Date of this Version
Wheeler, AK. 2020. Geometric Iteration of a Knee Prosthetic and Static Stress-Bearing Capacity. Undergraduate Honors Thesis. University of Nebraska -Lincoln.
The purpose of this study was to improve a prosthetic knee model in terms of size, weight, and biocompatibility. Several tests were run to determine its effectiveness in supporting static and quasistatic loads. The positions in which these tests were run include static upright standing, static one-knee 90 degree kneeling, static squatting at maximum flexion, and quasistatic midstride. These simulations were conducted to find areas of high stress and strain. These patterns were used to determine the maximum body weight a physical prosthetic could support. The material used to create the prosthetic was changed from AISI 316 stainless steel to 6061-O aluminum alloy, resulting in a 55% strength reduction with a 73.8% weight decrease. This tradeoff was acceptable as the user would benefit more from the reduced weight than the increased strength. After the tests were conducted, the knee was found to support a 217 pound user without failure. This value was limited by the kneeling test, which produced the steepest stress-to-weight curve (m=41.1 psi/lbf).
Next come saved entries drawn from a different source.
Computed values

crystal, symmetry, case, theory, remark, result, expt.
Cs₂RbH₃, "P-3m1, No. 164", -, PBEsol, -, magnetic moment 0.00 μB per atom, -
pseudowollastonite (calcium metasilicate), "C2/c, No. 15", (021) slab, r2SCAN, may be polar, surface energy 1.05 J/m², -
FeAl₂O₄ (iron aluminate), "I4₁/amd, No. 141", -, "PBEsol+U, of the electrons alone, at long wavelengths", -, birefringence 0.045; refractive index 1.923, "FeAl2O4 (hercynite, Fd-3m): refractive index 1.835 (at 589 nm)"
Cr₂S₃ (chromium(III) sulfide), "R-3c, No. 167", temperature: 300, HSE06, -, share of the heat-carrying phonons' scattering that is by four-phonon collisions at 300 K by the Boltzmann equation in HSE06 3.3 %; free path beyond which half of the heat is carried at 300 K by the Boltzmann equation in HSE06 83.4 nm, -
Be5Te4S, I-4, -, r2SCAN, -, magnetic moment 0.00 μB per atom, -
Nb2MoSb2AsTe4, I-42m, -, r2SCAN+rVV10, -, magnetic moment 0.00 μB per atom, -
TmTa₅B₁₂, "P2/m, No. 10", -, r2SCAN, -, density 11.82 g/cm³; states at Fermi level 0.249 per eV per atom, -
Cu12Al4Ge3SiS20, P1, -, r2SCAN, -, formation energy -0.65 eV per atom, -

First-principles data

Compound  Symmetry  Method  Computed energy band gap [eV]
ordered Ga0.4Al0.6P  Cm, #8  r²SCAN0  3.09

Simulation summary

| crystal | space group | system | method | remark | strain perpendicular to the (0001) plane [%] |
|---|---|---|---|---|---|
| AlB2-type chromium diboride | P6/mmm, hexagonal | +3% biaxial strain in the (0001) plane | DFT (PBEsol) | doubtful | -4.086 |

The (11-20) surface of Tl2TiF6 in P-3m1 (11.8 Å film) was studied in PBEsol+U, where its surface energy equals 0.3 J/m2.
Within DFT (PBEsol), MoSi4C5 in R3m is found to have a formation energy of 0.0 eV/atom.
AlNO<sub>4</sub> in No. 82 was studied in DFT (PBE), where its formation energy equals -1.0 eV/atom.
Within DFT (LDA), a neutral oxygen vacancy (V<sub>O</sub>) (3-fold site) in Nb<sub>2</sub>CuKO<sub>6</sub> in No. 155 (40-atom cell) is found to have a net spin moment of the cell of 0.000 μB and a largest spin moment on one atom of 0.000 μB.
Computed values

Crystal & Case & Theory & Remark & Lower limit of log10 of the uptake rate on oxidised Ru over that on SiO2 (250 °C) & Upper limit of log10 of the uptake rate on oxidised Ru over that on SiO2 (250 °C) \\
\hline
disordered RuO2 layer on Ru(0001), with 3.8 OH per nm² (a model of ruthenium's native oxide) versus amorphous SiO2 with 4.1 OH per nm² & initial uptake of MoCl5 after the inhibitor (dimethylamino)trimethylsilane (100 Pa; a full layer wherever it stays), at 10 Pa precursor & transition-state theory on optB88-vdW//r2SCAN+rVV10 (no better than guessing on published processes) & r2SCAN+rVV10 missed its lab check on sticking probabilities; first steps on ideal surfaces, not a film's selectivity; one patch of a glass that a learned potential made; the limits are for a further step that takes 1 s or no time; the slab has a lower form; this approach missed its lab check on selectivity; uptake on oxidised Ru may be too low & -2.0 & 4.2 \\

Compound  System  Theory  Remark  Length of the shortest molybdenum–molybdenum bond [angstrom]  Longest Mo-Mo bond distance [angstrom]  d(Mo–N_ads) [angstrom]
clean Mo(110) surface  surface Mo atom (bonded to 10 Mo, and to N of the adsorbate; level with the adsorbate-free surface's top heavy atom) beside reacted trisilylamine (split into H7NSi3 (on Mo) and 2 × H (on Mo)), surface concentration Γ = 0.89 nm⁻²  r2SCAN+rVV10  other products may be lower  2.63  3.13  2.29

First-principles data

a (110)-oriented L21 GaCo2Ta surface (t_film = 8.3 Å) was studied in MS-B86bl, where its density of states within about 0.2 eV of the Fermi level equals 0.538 states/eV per atom, its spin polarisation near the Fermi level equals 10.24 % and its largest spin moment on one atom equals 0.999 μB.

Simulation summary

## Al₅P₃As₂ [R3m]
PBEsol results
elastic constant C13: 43.14 GPa
elastic constant C33: 155.8 GPa
elastic constant C44: 37.89 GPa
Poisson's ratio (Hill average): 0.273
Vickers hardness (empirical estimate): 6.509 GPa
longitudinal speed of sound in a polycrystal: 6.863 km/s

This maximum weight exceeds nearly 100% of the adult population in the United States. The lower 50% of men and women could utilize the prosthetic at factors of safety of 1.079 and 1.272, respectively. The lower 26.6% and 51.8% of Indian men and women could utilize the prosthetic at a factor of safety of 2. While this iteration improved on the initial design, further geometric design changes and dynamic testing would yield more optimized results.